### [ACTIVITY]
For each line below with the word "mass", write out a copy.

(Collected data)

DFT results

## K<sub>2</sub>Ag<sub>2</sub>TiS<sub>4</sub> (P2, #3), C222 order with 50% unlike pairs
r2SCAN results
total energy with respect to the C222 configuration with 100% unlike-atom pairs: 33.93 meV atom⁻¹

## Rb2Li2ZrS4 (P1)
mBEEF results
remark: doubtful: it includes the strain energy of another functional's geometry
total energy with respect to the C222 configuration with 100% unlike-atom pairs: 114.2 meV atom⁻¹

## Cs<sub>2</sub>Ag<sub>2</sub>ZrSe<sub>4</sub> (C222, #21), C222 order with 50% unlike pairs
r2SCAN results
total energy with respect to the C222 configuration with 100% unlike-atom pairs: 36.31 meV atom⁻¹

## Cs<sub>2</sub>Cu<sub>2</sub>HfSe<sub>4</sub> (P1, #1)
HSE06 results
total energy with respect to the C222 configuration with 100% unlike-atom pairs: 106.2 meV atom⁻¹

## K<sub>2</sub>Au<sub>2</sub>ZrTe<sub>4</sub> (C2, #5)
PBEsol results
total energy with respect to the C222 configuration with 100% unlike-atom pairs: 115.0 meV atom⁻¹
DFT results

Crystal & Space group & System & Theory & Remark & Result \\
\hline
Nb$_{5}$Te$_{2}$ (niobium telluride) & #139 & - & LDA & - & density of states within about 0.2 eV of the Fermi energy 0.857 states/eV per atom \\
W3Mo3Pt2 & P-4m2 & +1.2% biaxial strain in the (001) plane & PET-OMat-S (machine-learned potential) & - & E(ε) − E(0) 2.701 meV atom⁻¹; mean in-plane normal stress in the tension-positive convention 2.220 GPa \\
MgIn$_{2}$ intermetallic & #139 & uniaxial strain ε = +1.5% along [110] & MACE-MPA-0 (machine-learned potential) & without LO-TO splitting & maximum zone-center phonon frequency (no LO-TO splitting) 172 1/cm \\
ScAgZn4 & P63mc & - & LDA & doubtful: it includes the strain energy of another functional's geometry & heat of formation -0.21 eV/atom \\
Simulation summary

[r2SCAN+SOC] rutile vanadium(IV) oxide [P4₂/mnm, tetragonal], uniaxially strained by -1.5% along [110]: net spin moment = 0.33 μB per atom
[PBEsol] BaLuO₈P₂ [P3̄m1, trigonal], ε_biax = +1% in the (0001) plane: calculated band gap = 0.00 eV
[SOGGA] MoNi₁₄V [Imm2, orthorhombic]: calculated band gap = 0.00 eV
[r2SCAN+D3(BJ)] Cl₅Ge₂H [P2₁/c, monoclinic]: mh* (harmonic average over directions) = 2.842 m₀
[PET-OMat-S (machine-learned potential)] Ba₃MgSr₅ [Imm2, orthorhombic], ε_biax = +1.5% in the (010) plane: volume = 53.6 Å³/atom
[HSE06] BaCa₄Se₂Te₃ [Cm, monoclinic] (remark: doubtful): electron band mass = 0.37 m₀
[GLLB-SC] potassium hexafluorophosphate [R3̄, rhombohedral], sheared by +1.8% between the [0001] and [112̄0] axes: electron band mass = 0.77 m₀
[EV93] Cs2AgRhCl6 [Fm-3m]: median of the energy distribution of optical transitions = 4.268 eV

---

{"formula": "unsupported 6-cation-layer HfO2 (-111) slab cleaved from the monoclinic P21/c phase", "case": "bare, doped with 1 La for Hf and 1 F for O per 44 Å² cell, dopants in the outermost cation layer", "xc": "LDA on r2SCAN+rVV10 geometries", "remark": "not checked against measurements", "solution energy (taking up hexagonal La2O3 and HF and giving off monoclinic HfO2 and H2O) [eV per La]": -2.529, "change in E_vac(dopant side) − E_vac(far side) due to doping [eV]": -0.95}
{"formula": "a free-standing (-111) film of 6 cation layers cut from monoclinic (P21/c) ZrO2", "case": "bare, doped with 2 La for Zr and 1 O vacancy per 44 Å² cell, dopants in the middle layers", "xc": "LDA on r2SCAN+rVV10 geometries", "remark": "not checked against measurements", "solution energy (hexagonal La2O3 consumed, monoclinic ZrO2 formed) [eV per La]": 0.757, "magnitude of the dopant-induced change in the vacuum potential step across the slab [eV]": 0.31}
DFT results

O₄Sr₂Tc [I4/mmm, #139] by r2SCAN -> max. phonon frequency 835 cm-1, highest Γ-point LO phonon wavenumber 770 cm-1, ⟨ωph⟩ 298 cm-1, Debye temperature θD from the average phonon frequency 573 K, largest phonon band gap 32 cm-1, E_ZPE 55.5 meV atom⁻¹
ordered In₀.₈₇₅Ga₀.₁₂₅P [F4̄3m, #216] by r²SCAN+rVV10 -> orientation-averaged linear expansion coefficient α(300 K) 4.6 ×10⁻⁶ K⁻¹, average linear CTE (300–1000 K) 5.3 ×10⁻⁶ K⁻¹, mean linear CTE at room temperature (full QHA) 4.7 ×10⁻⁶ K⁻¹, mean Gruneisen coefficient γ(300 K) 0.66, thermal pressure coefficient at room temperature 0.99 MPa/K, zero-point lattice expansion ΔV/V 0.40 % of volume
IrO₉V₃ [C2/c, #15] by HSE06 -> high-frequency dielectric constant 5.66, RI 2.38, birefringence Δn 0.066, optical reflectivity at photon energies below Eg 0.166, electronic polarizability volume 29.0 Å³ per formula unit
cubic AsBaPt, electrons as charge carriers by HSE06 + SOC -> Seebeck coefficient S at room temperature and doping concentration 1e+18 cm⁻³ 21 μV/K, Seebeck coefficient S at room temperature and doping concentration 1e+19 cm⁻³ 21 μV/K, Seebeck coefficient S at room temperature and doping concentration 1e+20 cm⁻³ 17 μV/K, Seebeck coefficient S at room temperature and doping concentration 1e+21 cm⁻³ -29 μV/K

==

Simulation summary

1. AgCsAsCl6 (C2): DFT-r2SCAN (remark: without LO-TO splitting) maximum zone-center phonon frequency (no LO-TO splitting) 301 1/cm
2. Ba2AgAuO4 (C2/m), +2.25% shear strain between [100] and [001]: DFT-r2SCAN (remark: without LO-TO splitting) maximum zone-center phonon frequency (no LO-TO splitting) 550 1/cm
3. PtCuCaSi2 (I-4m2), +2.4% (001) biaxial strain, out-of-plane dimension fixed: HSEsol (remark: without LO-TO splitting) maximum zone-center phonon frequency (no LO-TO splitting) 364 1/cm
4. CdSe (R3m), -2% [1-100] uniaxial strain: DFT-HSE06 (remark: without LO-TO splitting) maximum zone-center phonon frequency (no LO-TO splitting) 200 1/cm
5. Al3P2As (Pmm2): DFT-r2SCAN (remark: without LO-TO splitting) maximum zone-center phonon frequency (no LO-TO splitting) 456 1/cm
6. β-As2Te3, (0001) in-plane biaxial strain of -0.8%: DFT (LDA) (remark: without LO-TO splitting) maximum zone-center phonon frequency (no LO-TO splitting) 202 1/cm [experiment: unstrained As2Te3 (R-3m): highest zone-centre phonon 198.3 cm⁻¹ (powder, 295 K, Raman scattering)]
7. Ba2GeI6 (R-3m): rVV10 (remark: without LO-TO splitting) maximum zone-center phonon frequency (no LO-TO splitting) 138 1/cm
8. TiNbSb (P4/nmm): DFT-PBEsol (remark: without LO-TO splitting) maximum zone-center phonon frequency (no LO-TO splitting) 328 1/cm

### [YOUR SOLUTION]
[HSE06] BaCa₄Se₂Te₃ [Cm, monoclinic] (remark: doubtful): electron band mass = 0.37 m₀
[GLLB-SC] potassium hexafluorophosphate [R3̄, rhombohedral], sheared by +1.8% between the [0001] and [112̄0] axes: electron band mass = 0.77 m₀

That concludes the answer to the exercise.